══ EXERCISE TEXT ══

In fact, many performances of Messiah these days try to strike an uncomfortable balance with what the HIP movement taught us: harpsichord or portative organ with a small orchestra and large chorus in a vast concert hall, for example. For a venue like the Kennedy Center's Concert Hall, where the acoustic is challenging enough, the Goossens arrangement with a vast number of singers from the Washington Chorus made perfect sense. Even so, guest conductor Rossen Milanov seemed to take a cue from some of our favorite HIP recordings with very fleet tempi, where Beecham tended to luxuriate. With a few judicious cuts here and there, it kept the performance to a reasonable length. Milanov has an elegant and precise, almost militaristic gesture, and the chorus especially stayed with him admirably.

The soloists were not quite as obedient, especially tenor Jason Collins, who more than once seemed to lose track of the beat on long notes and in melismatic passages. He did have a nice heroic ping to his voice in the first half but degraded into some shouted high notes in the second. Contralto Meredith Arwady had a dark, viscous, almost masculine tone in her chest voice, and soprano Elza van den Heever was jarringly opposite, a flutey tone turning quite nasal at times. She sang well, although one wished that some of the over-the-top fireworks in the cadenza of Rejoice greatly could have made it into a rather dull I Know that My Redeemer Liveth (a slow aria that cries out for ornamentation and almost never receives it). The best solo singing came from bass Eric Owens, the rumble of his voice often matched by Goossens's outrageous use of bass drum rolls under the orchestral texture, as the bass sings words like "shake" or "refiner's fire."


Other Reviews:

Joe Banno, The National Symphony Orchestra's grand take on Handel's 'Messiah' (Washington Post, December 19)

═══

--- PROBLEMS TO SOLVE ---
• 1. List every vocal soloist named in the Messiah review, giving the voice type of each.
• 2. Decide whether each statement agrees with the Messiah review, answering yes or no and quoting the words that settle it.
(a) Rossen Milanov chose slow tempi.
(b) Some cuts were made in the performance.
(c) The tenor gave the best solo singing.
• 3. Use the Messiah review to answer these questions.
(a) Which chorus provided the vast number of singers?
(b) Which aria is described as "rather dull"?
(c) In which newspaper, and under what date, is Joe Banno's review listed?

══ MATERIAL PROVIDED ══

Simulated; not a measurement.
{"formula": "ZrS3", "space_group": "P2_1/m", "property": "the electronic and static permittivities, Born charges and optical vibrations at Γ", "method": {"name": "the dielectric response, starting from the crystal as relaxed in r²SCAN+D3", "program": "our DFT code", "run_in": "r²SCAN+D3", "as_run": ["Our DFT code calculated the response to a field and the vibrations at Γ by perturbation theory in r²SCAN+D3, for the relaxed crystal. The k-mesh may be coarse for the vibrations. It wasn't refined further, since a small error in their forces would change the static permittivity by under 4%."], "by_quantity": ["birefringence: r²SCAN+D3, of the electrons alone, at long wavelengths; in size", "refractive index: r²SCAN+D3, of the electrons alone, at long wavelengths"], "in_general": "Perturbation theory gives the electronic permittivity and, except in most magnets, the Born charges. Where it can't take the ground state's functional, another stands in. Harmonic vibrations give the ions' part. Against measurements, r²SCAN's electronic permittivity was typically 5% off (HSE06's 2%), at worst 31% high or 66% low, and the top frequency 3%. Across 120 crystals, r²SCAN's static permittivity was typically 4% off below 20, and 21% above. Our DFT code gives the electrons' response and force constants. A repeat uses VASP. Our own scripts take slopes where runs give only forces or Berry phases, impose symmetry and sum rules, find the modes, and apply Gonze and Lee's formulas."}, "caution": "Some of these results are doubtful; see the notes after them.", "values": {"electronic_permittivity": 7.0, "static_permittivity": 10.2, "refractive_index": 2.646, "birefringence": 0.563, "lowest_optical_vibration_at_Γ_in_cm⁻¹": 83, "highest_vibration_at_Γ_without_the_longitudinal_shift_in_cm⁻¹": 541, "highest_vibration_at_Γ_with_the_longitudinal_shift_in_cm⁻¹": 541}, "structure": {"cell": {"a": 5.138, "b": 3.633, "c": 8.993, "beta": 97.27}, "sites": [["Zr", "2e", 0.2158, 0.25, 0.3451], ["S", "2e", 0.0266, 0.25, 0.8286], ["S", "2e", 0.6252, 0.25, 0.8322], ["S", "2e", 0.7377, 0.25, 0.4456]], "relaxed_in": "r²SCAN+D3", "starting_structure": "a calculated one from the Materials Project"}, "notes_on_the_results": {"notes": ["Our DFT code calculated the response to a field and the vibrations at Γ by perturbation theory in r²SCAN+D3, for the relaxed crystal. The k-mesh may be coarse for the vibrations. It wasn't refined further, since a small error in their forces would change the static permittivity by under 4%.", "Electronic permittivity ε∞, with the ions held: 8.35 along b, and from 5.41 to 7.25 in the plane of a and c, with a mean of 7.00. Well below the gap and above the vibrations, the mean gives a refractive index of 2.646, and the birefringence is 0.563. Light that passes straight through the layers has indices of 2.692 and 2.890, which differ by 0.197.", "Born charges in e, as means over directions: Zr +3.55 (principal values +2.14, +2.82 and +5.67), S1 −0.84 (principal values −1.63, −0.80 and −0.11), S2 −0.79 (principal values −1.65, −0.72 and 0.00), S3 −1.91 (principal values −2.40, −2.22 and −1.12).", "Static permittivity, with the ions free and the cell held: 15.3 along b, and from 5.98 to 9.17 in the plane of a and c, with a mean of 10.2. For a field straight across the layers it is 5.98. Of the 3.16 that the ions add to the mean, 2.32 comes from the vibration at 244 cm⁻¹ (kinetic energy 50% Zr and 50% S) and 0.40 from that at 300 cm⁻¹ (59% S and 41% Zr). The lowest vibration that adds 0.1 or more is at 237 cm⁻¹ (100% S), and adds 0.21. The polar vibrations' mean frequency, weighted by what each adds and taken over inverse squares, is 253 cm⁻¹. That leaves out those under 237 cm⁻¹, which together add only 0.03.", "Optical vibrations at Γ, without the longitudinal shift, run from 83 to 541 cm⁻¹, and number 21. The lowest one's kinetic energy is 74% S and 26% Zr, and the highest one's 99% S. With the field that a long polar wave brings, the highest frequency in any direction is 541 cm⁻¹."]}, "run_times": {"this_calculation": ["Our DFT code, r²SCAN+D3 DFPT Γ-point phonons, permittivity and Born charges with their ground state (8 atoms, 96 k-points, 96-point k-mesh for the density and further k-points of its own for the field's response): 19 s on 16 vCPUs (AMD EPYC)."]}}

═══

--- EXERCISE RESPONSES ---
• 1.
- Jason Collins, tenor
- Meredith Arwady, contralto
- Elza van den Heever, soprano
- Eric Owens, bass

• 2.
(a) No: "very fleet tempi"
(b) Yes: "With a few judicious cuts here and there"
(c) No: "The best solo singing came from bass Eric Owens"

• 3.
(a) The Washington Chorus.
(b) I Know that My Redeemer Liveth.
(c) The Washington Post, December 19.